Title: Barium and sulfuric acid
Post by: AL on October 22, 2010, 12:46:12 PM

Hi,
I am having trouble getting started with this problem. I hope my equation is correct at least. If I have a 20,000 mg/L of barium in solution, what is the amount of sulfuric acid to pull out all the barium as barium sulfate? 

Ba + H₂SO₄ -->  BaSO₄ + 2H

I appreciate any help to get me started. Thank you!

Title: Re: Barium and sulfuric acid
Post by: Borek on October 22, 2010, 01:31:01 PM

Is it present as a metal, not in ionic form?
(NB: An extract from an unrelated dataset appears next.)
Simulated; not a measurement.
{"formula": "Rb2KScF6", "space_group": "I4/m", "property": "surface energy and band edges", "of": {"face": "(0 0 1)", "terminations": ["KScF4, with F at 2.02 Å beneath it as cut", "F, with 2 Rb at 0.26 Å beneath it as cut"]}, "method": {"name": "r²SCAN on a slab, with HSE06 for the band edges that are marked so", "program": "dft", "known_error": "In our tests on ten faces, ionisation energies were on average 0.4 eV off in HSE06 and 0.8 in r²SCAN, and up to 1.1 and 1.7 too low (MgO), and seven faces' affinities 0.3 and 0.4 eV off on average, and up to 0.9 and 1.2; the surface energy is untested."}, "notes": ["The band edges are the crystal's own, and leave out the face's states in the gap, which either side may hold.", "The cut breaks 20.2 Rb–F (2.87 to 3.58 Å), 2.5 K–F (2.55 Å) and 2.5 Sc–F (2.02 Å) bonds per nm², for the two new faces together.", "The slab's two sides differ, so its energy and stress are their means, and any pair of numbers is in the order of the terminations.", "The slab is bare and stoichiometric. A learned potential (PET-OMat) chose its cut and starting positions, from which r²SCAN relaxed it, with its middle held. A reconstruction may have been missed.", "The remaining notes are on the crystal's structure and ground state.", "The gap of a halide in r²SCAN is typically 25 to 35% too narrow, by our tests."], "caution": "Some of these results are doubtful; see the notes after them.", "values": {"mean_surface_energy_J_per_m2": 0.46, "ionisation_energy_eV": [7.49, 7.4], "electron_affinity_eV": [-0.06, -0.14], "ionisation_energy_hse06_eV": [8.53, 8.49], "electron_affinity_hse06_eV": [-0.29, -0.33], "filled_surface_states_above_valence_top_eV": 1.5, "mean_tensile_surface_stress_averaged_over_directions_N_per_m": 0.3, "outer_atoms_move_out_from_slab_middle_A": [{"K": 0.2, "Sc": -0.28, "F": -0.11}, {"F": -0.02}]}, "structure": {"cell": {"a": 6.298, "c": 9.151}, "sites": [["Rb", "4d", 0, 0.5, 0.25], ["K", "2a", 0, 0, 0], ["Sc", "2b", 0, 0, 0.5], ["F", "4e", 0, 0, 0.2789], ["F", "8h", 0.2239, 0.3379, 0]], "relaxed_in": "r²SCAN", "starting_structure": "a measured one from the Crystallography Open Database", "slab": {"atoms": 50, "thickness_A": 22.9, "surface_cell": {"a": 6.3, "b": 6.3, "gamma": 90.0}}}, "ground_state": {"method": "r²SCAN", "program": "dft", "energy_above_hull_meV_per_atom": 0, "magnetic_order": "none"}, "notes_on_the_results": {"notes": ["The slab's lowest empty level lies 0.5 eV below the crystal's conduction band. It isn't counted as a state of the face, since it is bound by under 0.7 eV, if at all, and so probably spreads into the vacuum.", "The gap is wider than any in our tests, so the band edges may be off by more than in those.", "Another cut of this face gives 0.38 J/m²."]}, "run_times": {"this_property": ["The learned potential PET-OMat, first guess at the structure, which DFT may not use (10 atoms): 9 s on 4 vCPUs (AMD EPYC).", "The learned potential PET-OMat, screening and relaxations of candidate slabs, 3 runs (at most 128 atoms): from 93 s (1 face) to 11 min (13 faces) on 16 vCPUs (AMD EPYC), summing to 15 min.", "r²SCAN relaxation in a fixed cell, 7 runs (cell with vacuum): from 16 s (30 atoms, 9 k-points, 4 steps) to 60 s (100 atoms, 4 k-points, 7 steps) on 16 vCPUs (AMD EPYC), summing to 3.8 min.", "r²SCAN single point, 9 runs (cell with vacuum): from 13 s (40 atoms, 4 k-points) to 55 s (100 atoms, 9 k-points) on 16 vCPUs (AMD EPYC), summing to 3.9 min.", "r²SCAN single point, 6 runs: from 10 s (10 atoms, 96 k-points) to 26 s (30 atoms, 16 k-points, cell with vacuum) on 4 vCPUs (AMD EPYC), summing to 98 s.", "r²SCAN single point with band energies, 3 runs (cell with vacuum): from 18 s (50 atoms, 16 k-points, bands at 11 k-points) to 1.9 min (100 atoms, 9 k-points, bands at 20 k-points) on 16 vCPUs (AMD EPYC), summing to 3.1 min.", "r²SCAN single point with band energies, 2 runs (10 atoms, bands at 1 k-point): 5 s (3×3×3 k-mesh) and 7 s (4×4×4 k-mesh) on 4 vCPUs (AMD EPYC).", "HSE06 single point with band energies (10 atoms, 3×3×3 k-mesh, bands at 2 k-points): 9 s on 16 vCPUs (AMD EPYC).", "HSE06 single point, 3 runs (4 k-points, cell with vacuum): from 21 s (30 atoms) to 79 s (60 atoms) on 16 vCPUs (AMD EPYC), summing to 2.5 min.", "Together these used 7.8 vCPU-hours.", "These runs were for 4 cuts of its faces together."]}}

Not that it changes final result.

Title: Re: Barium and sulfuric acid
Post by: AL on October 22, 2010, 01:45:25 PM

Right, as a metal.

So since 20,000 mg/L Ba²⁺ = 0.1456 mol Ba²⁺ and it reacts in a 1:1 ratio with sulfuric acid, does that mean I would also need 0.1456 mol/L sulfuric acid in order to get all the barium to precipitate as barium sulfate?

Title: Re: Barium and sulfuric acid
Post by: Borek on October 22, 2010, 06:25:16 PM

1:1 stoichiometry, that's right.